Iconic for the victor’s leap in Poppie’s Pond adjacent to the par-5 finishing hole on Mission Hills’ Dinah Shore Tournament Course, the tournament has been the game’s longest-running event continuously held at the same locale, save for The Masters.

18th at Dinah Course

Tickets

Whether fans are looking to go high-end, casually stroll the Dinah Shore Tournament Course or grab a seat in the grandstands alongside the 18th green, multiple levels of ticketing options are available for this year’s tournament.

Pre-sale parking passes (at Agua Caliente Resort Casino & Spa Rancho Mirage) are available, with shuttling (2.7 miles) from site-to-site.

Single day and weekly grounds passes are also on sale, along with advance, “flexible” single day options for spectators as of yet uncertain which day they’d prefer to attend.

For fans seeking a V.I.P. tournament experience, Clubhouse Tickets are now available and priced for both weekday and weekend attendees.  Along with access to the climate-controlled indoor setting, Clubhouse Ticket holders also enjoy all-inclusive food and beverage.

Champions Wall Chevron

The Field

Patty Tavatanakit went wire-to-wire at The Chevron Championship in ’21 to claim her first-ever LPGA title.  Holding off a Sunday charge from 2016 Chevron champ Lydia Ko, Tavatanakit used prodigious power from the tee (averaging 320 yards throughout the week) to ultimately author an 18-under cumulative tally, a mark just one shy of Dottie Pepper’s record mark set in 1999.

Though Tavatanakit didn’t win again last year, the native of Thailand and former UCLA Bruin did record seven more top-10 finishes over the duration of the ’21 campaign before earning another top-10 early in the 2022 season.

Seeking to block Tavatanakit from becoming the tournament’s first back-to-back champ since Annika Sorenstam in 2001-02 are a host suitors.

South Korea’s Jin Young Ko, winner of The Chevron in 2019, returns to the desert as the world’s top-ranked player and the decided favorite to make the final leap into Poppie’s Pond -- and with good reason.  After a superb, five-win LPGA season in ’21 (which also included six more top-6 finishes), Ko got her ’22 underway with a victory at the HSBC Women’s World Championship in early March.  Along the way, Ko set a new Tour record with 15 consecutive rounds shooting in the 60s.
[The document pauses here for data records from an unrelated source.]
Al 4.383 -4.283 -1.485
Al 10.342 -4.305 -1.478
Al 7.368 -1.626 -1.473
Al 10.341 1.642 -1.477
Al 4.416 1.682 -1.516
Al 7.376 4.296 -1.49
Al 7.411 -7.625 -1.43
Al 1.4 -1.586 -1.407
Sb 5.934 -5.905 -0.044
Sb 11.82 -5.935 -0.008
As 8.857 -2.966 -0.017
As 2.933 -2.93 -0.002
Sb 5.862 0.007 -0.022
Sb 11.814 -0.007 -0.004
As 8.855 2.967 -0.024
Al 7.526 1.483 1.437
Al 10.229 -7.419 1.545
Al 7.535 -4.441 1.478
Al 10.172 -1.482 1.474
Al 4.189 -1.409 1.5
Sb 5.897 -2.932 2.913
As 8.834 0.01 2.906

V in place of one Al atom (Al23As12Sb12V, charge -1, atomic moments summing to 2.4 μB), loosely relaxed in r2SCAN+rVV10:
48
Lattice="2.9571 -8.8713 -5.8919 2.9571 8.8713 -5.8919 8.8713 -2.9571 5.8919" pbc="T T T"
Sb 5.906 -2.917 -8.885
As 8.841 -0.069 -8.75
Al 4.428 -4.538 -7.433
Al 4.444 1.329 -7.371
Al 7.389 -1.376 -7.315
As 5.966 -5.793 -6.039
Sb 8.898 -2.983 -5.854
As 5.903 -0.014 -5.885
As 11.852 -0.009 -5.863
Sb 2.981 -8.822 -5.837
V 4.793 -7.339 -4.457
Al 13.142 -4.399 -4.462
Al 7.227 -4.441 -4.424
Al 4.574 -1.482 -4.416
Al 10.521 -1.48 -4.399
Al 7.252 1.476 -4.447
Al 4.583 4.448 -4.433
Sb 2.978 -5.962 -2.974
As 5.941 2.968 -2.993
Sb 8.838 -5.947 -2.935
As 5.895 -2.968 -2.948
As 11.819 -2.971 -2.932
Sb 2.943 -0.002 -2.941
Sb 8.861 -0.004 -2.94
As 11.82 2.967 -2.941
Al 4.394 -4.298 -1.487
Al 10.324 -4.29 -1.476
Al 7.361 -1.637 -1.468
Al 10.345 1.638 -1.472
Al 4.449 1.675 -1.524
Al 7.395 4.279 -1.482
Al 10.373 -10.201 -1.45
Al 7.388 -7.619 -1.45
Al 1.44 -1.611 -1.437
Sb 5.926 -5.915 -0.023
Sb 11.813 -5.918 -0.006
As 2.952 -2.95 -0.005
As 8.854 -2.957 -0.005
Sb 5.87 0.007 -0.008
Sb 11.816 -0.008 -0.001
As 8.859 2.952 -0.007
Al 10.212 -7.404 1.515
Al 7.538 -4.438 1.475
Al 4.246 -1.478 1.513
Al 10.178 -1.478 1.476
Al 7.524 1.478 1.46
As 8.85 0.008 2.932
Sb 5.925 -2.948 2.952

In in place of one Zn atom (Cu6In7Se24Zn11, charge +1), loosely relaxed in r2SCAN+rVV10:
48
Lattice="2.857 -8.5709 -5.7066 2.857 8.5709 -5.7066 8.5709 -2.857 5.7066" pbc="T T T"
Zn 5.713 -2.871 -8.558
Se 7.246 -4.233 -7.239
Se 4.209 -1.468 -7.233
Se 9.903 -1.5 -7.236
Se 7.298 1.407 -7.143
Se 4.144 4.306 -7.136
In 5.762 -5.743 -5.766
Zn 8.566 -2.862 -5.703
In 5.685 -0.045 -5.656
Se 4.316 -4.128 -4.277
Se 12.821 -1.581 -4.277
Se 7.186 -7.228 -4.199
Se 9.938 -4.214 -4.202
Se 7.211 -1.519 -4.18
Se 4.243 1.513 -4.183
Se 9.958 1.506 -4.18
Se 7.191 4.202 -4.189
Se 4.213 7.24 -4.192
Cu 5.732 -8.598 -2.89
In 2.859 -5.713 -2.864
Zn 8.57 -5.723 -2.856
Zn 2.856 -0.008 -2.852
Cu 5.729 2.849 -2.856
Cu 11.388 -2.885 -2.843
Cu 5.746 -2.839 -2.826
Zn 8.573 -0.001 -2.832
Se 10.088 -7.104 -1.524
Se 7.068 -4.343 -1.509
Se 4.373 -1.38 -1.515
Se 10.086 -1.387 -1.506
Se 1.342 1.383 -1.526
Se 7.059 1.376 -1.509
Se 10.073 4.316 -1.524
In 8.514 -8.54 -0.06
Zn 5.754 -5.672 0.045
Zn 11.386 -5.674 -0.043
In 8.562 -2.851 0
In 2.894 -2.805 0.046
Zn 5.714 0.001 0.002
Zn 11.39 -0.04 0.045
In 8.562 2.851 -0.003
Se 10.048 -4.367 1.505
Se 7.091 -1.344 1.506
Se 10.039 1.349 1.516
Cu 8.566 -5.697 2.826
Zn 5.727 -2.859 2.85
Cu 8.569 -0.004 2.834
Zn 8.591 -2.89 5.655

In in place of one Zn atom (Cu6In7Se24Zn11, charge -1), loosely relaxed in r2SCAN+rVV10:
48
Lattice="2.857 -8.5709 -5.7066 2.857 8.5709 -5.7066 8.5709 -2.857 5.7066" pbc="T T T"
Zn 5.702 -2.942 -8.518
Zn 5.698 2.899 -8.522
Se 7.245 1.487 -7.27
Se 7.289 -4.233 -7.207
Se 4.234 -1.484 -7.225
Se 9.958 -1.472 -7.177
Se 4.177 4.265 -7.193
In 2.942 -8.476 -5.693
In 5.777 -5.682 -5.663
Zn 2.87 -2.836 -5.723
Zn 8.589 -2.838 -5.699
In 5.761 0.013 -5.721
In 5.747 5.671 -5.705
Se 7.219 -7.275 -4.179
Se 4.195 -4.192 -4.199
Se 9.922 -4.213 -4.193
Se 7.194 -1.535 -4.196
Se 4.252 1.509 -4.242
Se 9.886 1.531 -4.206
Se 7.2 4.148 -4.216
Se 12.747 -1.41 -4.057
Se 4.345 7.076 -4.075
Zn 8.564 -5.73 -2.855
Cu 5.704 -2.877 -2.875
Zn 2.905 -0.031 -2.93
Zn 8.561 -0.019 -2.852
Cu 5.707 2.834 -2.87
Zn 8.518 5.709 -2.884
Cu 5.756 -8.591 -2.836
Cu 11.369 -2.915 -2.813
Se 1.509 1.545 -1.711
Se 10.019 4.28 -1.608
Se 10.09 -7.086 -1.506
Se 7.079 -4.321 -1.524
Se 4.354 -1.401 -1.529
Se 10.069 -1.383 -1.498
Se 7.03 1.345 -1.528
In 8.545 -8.506 0.017
Zn 5.724 -5.697 -0.049
In 8.558 -2.836 0.042
Zn 5.688 -0.009 -0.028
Zn 11.417 -0.003 0.004
In 8.542 2.844 -0.008
Se 10.053 -4.399 1.501
Se 7.021 -1.337 1.51
Se 10.035 1.335 1.495
Cu 8.569 -5.746 2.808
Cu 8.502 0.028 2.789

Zn in place of one Cu atom (Cu15In16Se64Zn33, charge +1), relaxed in r2SCAN+rVV10:
128
Lattice="0 -11.4279 -11.4132 -11.4279 0 -11.4132 11.4279 0 -11.4132" pbc="T T T"
Se 1.516 -9.953 -30.054
Se -1.493 -9.948 -27.059
Se 1.492 -7.198 -27.058
Se 4.247 -9.917 -27.026
Zn -0.001 -8.574 -25.677
Se 1.379 -10.063 -24.304
Se -4.383 -10.049 -24.342
Se 7.062 -10.045 -24.338
Se -1.381 -7.082 -24.303
Se 4.381 -7.097 -24.343
Se 1.344 -4.322 -24.334
In -2.899 -8.615 -22.784
In 2.895 -8.531 -22.784
Zn 0.031 -5.688 -22.805
Se -7.092 -10.083 -21.319
Se -1.374 -10.087 -21.306
Se 4.337 -10.094 -21.318
Se 10.048 -10.088 -21.323
Se -4.338 -7.051 -21.316
Se 1.372 -7.059 -21.304
Se 7.09 -7.061 -21.319
Se -1.383 -4.374 -21.321
Se 4.335 -4.374 -21.318
Se 1.375 -1.344 -21.318
Zn -5.718 -8.574 -19.967
Zn 5.717 -8.572 -19.968
Cu -2.856 -5.713 -19.969
Cu 2.861 -5.713 -19.968
Zn -5.715 -2.859 -19.969
Zn 0.004 -2.863 -19.972
Zn 5.714 -2.86 -19.97
Zn -0.003 -8.574 -19.944
Se -4.202 -9.953 -18.631
Se 1.511 -9.959 -18.625
Se 7.227 -9.962 -18.627
Se -7.229 -7.184 -18.626
Se -1.514 -7.185 -18.626
Se 4.202 -7.194 -18.632
Se 9.915 -7.197 -18.646
Se -4.202 -4.24 -18.631
Se 1.51 -4.244 -18.629
Se 7.226 -4.245 -18.631
Se -1.516 -1.475 -18.634
Se 4.202 -1.474 -18.632
Zn -8.543 -8.603 -17.143
Zn -2.856 -8.574 -17.121
Zn 2.853 -8.571 -17.121
Zn 8.541 -8.541 -17.147
In -5.704 -5.717 -17.11
In 0.002 -5.718 -17.11
In 5.702 -5.709 -17.125
Zn -2.856 -2.866 -17.119
Zn 2.87 -2.873 -17.13
In 0.042 -0.043 -17.15
Se -1.48 -9.912 -15.61
Se 4.229 -9.915 -15.61
Se -4.23 -7.229 -15.61
Se 1.479 -7.231 -15.61
Se 7.182 -7.229 -15.614
Se -7.197 -4.204 -15.615
Se -1.478 -4.203 -15.611
Se 4.239 -4.205 -15.607
Se 9.943 -4.185 -15.608
Se -4.234 -1.513 -15.615
Se 1.484 -1.532 -15.608
Se 7.19 -1.513 -15.606
Zn -2.855 -11.425 -14.265
Cu -5.701 -8.572 -14.268
Cu 0 -8.571 -14.267
Cu 5.703 -8.571 -14.27
Zn -2.853 -5.716 -14.26
Zn 2.855 -5.72 -14.266
Zn 8.543 -5.693 -14.298
Cu -5.715 -2.858 -14.271
Cu -0.001 -2.867 -14.264
Cu 5.715 -2.858 -14.263
Zn -8.574 -0.001 -14.26
Zn 2.884 -0.023 -14.298
Zn -8.551 -5.687 -14.231
Zn -2.88 -0.029 -14.232
Se 1.343 -10.046 -12.926
Se -1.344 -7.1 -12.925
Se 4.365 -7.1 -12.925
Se -4.368 -4.329 -12.929
Se 1.345 -4.337 -12.926
Se 7.063 -4.334 -12.921
Se -7.061 -1.389 -12.927
Se -1.346 -1.394 -12.921
Se 4.364 -1.384 -12.921
Se 10.082 -1.382 -12.925
In -2.856 -8.569 -11.411
In 2.853 -8.577 -11.413
Zn -5.703 -5.705 -11.413
Zn -0.003 -5.718 -11.42
Zn 5.703 -5.716 -11.421
In -2.867 -2.869 -11.399
In 2.852 -2.87 -11.41
In -8.564 -2.849 -11.398
In 8.572 -2.848 -11.411
Zn -5.728 -0.014 -11.409
Zn -0.032 -0.03 -11.391
Zn 5.722 -0.002 -11.422
Se 1.38 -7.058 -9.91
Se -1.375 -4.373 -9.905
Se 4.336 -4.373 -9.903
Se -4.336 -1.344 -9.904
Se 1.382 -1.344 -9.906
Se 7.09 -1.344 -9.903
Zn 0.004 -8.576 -8.58
Cu -2.86 -5.713 -8.568
Cu 2.856 -5.717 -8.565
Zn -0.004 -2.856 -8.558
Cu -8.567 -0.004 -8.567
Cu -2.86 -0.003 -8.555
Cu 2.855 0 -8.556
Cu 8.571 0.001 -8.566
Se 1.514 -4.244 -7.219
Se -1.51 -1.473 -7.216
Se 4.2 -1.477 -7.22
In -0.046 -5.678 -5.738
Zn 2.851 -2.85 -5.707
Zn -2.872 -2.844 -5.718
In -5.704 -0.011 -5.712
In -0.006 0.001 -5.696
In 5.7 -0.001 -5.698
Se 1.477 -1.512 -4.198
Cu 0.001 -2.847 -2.852
Zn 0.001 0 -0.007

One Cu vacancy (Cu15In16Se64Zn32, charge -1), relaxed in r2SCAN+rVV10:
127
Lattice="0 -11.4279 -11.4132 -11.4279 0 -11.4132 11.4279 0 -11.4132" pbc="T T T"
Cu 2.852 -11.422 -31.375
Zn 0.002 -8.571 -31.351
Se 1.512 -9.958 -30.022
In -0.036 -11.387 -28.479
In 5.699 -11.416 -28.515
Zn -2.811 -8.62 -28.492
Zn 2.814 -8.521 -28.493
In 0.04 -5.753 -28.484
Se -1.416 -9.857 -26.954
Se 4.219 -9.912 -27.017
Se 1.418 -7.282 -26.958
Zn -2.827 -11.388 -25.728
Cu -5.699 -8.57 -25.678
Cu 5.703 -8.569 -25.678
Zn 2.828 -5.753 -25.728
Cu 0.001 -2.866 -25.682
Zn 2.818 -11.396 -25.616
Zn -2.808 -5.748 -25.621
Se 1.282 -9.974 -24.404
Se -1.275 -7.17 -24.404
Se -4.354 -10.045 -24.333
Se 7.06 -10.043 -24.335
Se 4.356 -7.097 -24.333
Se 1.344 -4.346 -24.343
Zn 0.049 -11.383 -22.872
In 2.814 -8.608 -22.865
In -2.815 -8.531 -22.867
Zn -0.052 -5.756 -22.868
Zn -5.704 -11.418 -22.833
In -8.57 -8.566 -22.815
In 8.57 -8.576 -22.815
Zn -5.705 -5.713 -22.826
Zn 5.703 -5.724 -22.833
In -2.859 -2.865 -22.817
In 2.844 -2.871 -22.832
Se -7.093 -10.086 -21.316
Se -1.38 -10.084 -21.336
Se 4.332 -10.072 -21.327
Se 10.055 -10.081 -21.31
Se -4.329 -7.068 -21.327
Se 1.382 -7.056 -21.334
Se 7.094 -7.055 -21.316
Se -1.37 -4.371 -21.32
Se 4.338 -4.369 -21.318
Se 1.382 -1.343 -21.317
Cu -2.85 -11.42 -19.983
Cu 2.859 -11.425 -19.983
Zn -5.71 -8.569 -19.971
Zn 0.003 -8.573 -20
Zn 5.714 -8.573 -19.969
Cu -8.57 -5.714 -19.965
Cu -2.856 -5.715 -19.981
Cu 2.853 -5.719 -19.982
Cu 8.579 -5.72 -19.962
Zn -5.712 -2.857 -19.969
Zn -0.001 -2.853 -19.965
Zn 5.715 -2.857 -19.968
Cu -2.852 0.001 -19.962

As for the “other” Ko, Lydia enters The Chevron back to old form.  Having won just once between 2017-2020, the 24-year-old New Zealander captured wins in both ’21 and ’22 and is now No. 3 in the world.  In nine career appearances at The Chevron, she’s authored six top-25 finishes, to go with a trio of top-10s.

While fans will be back at Mission Hills Country Club to watch the world’s best ladies, such an opportunity will be a local last in Greater Palm Springs.

In October of ’21, it was announced that the historic tournament – contended in Rancho Mirage since 1972, and played as the annual golf season’s first major championship since 1983 – will move.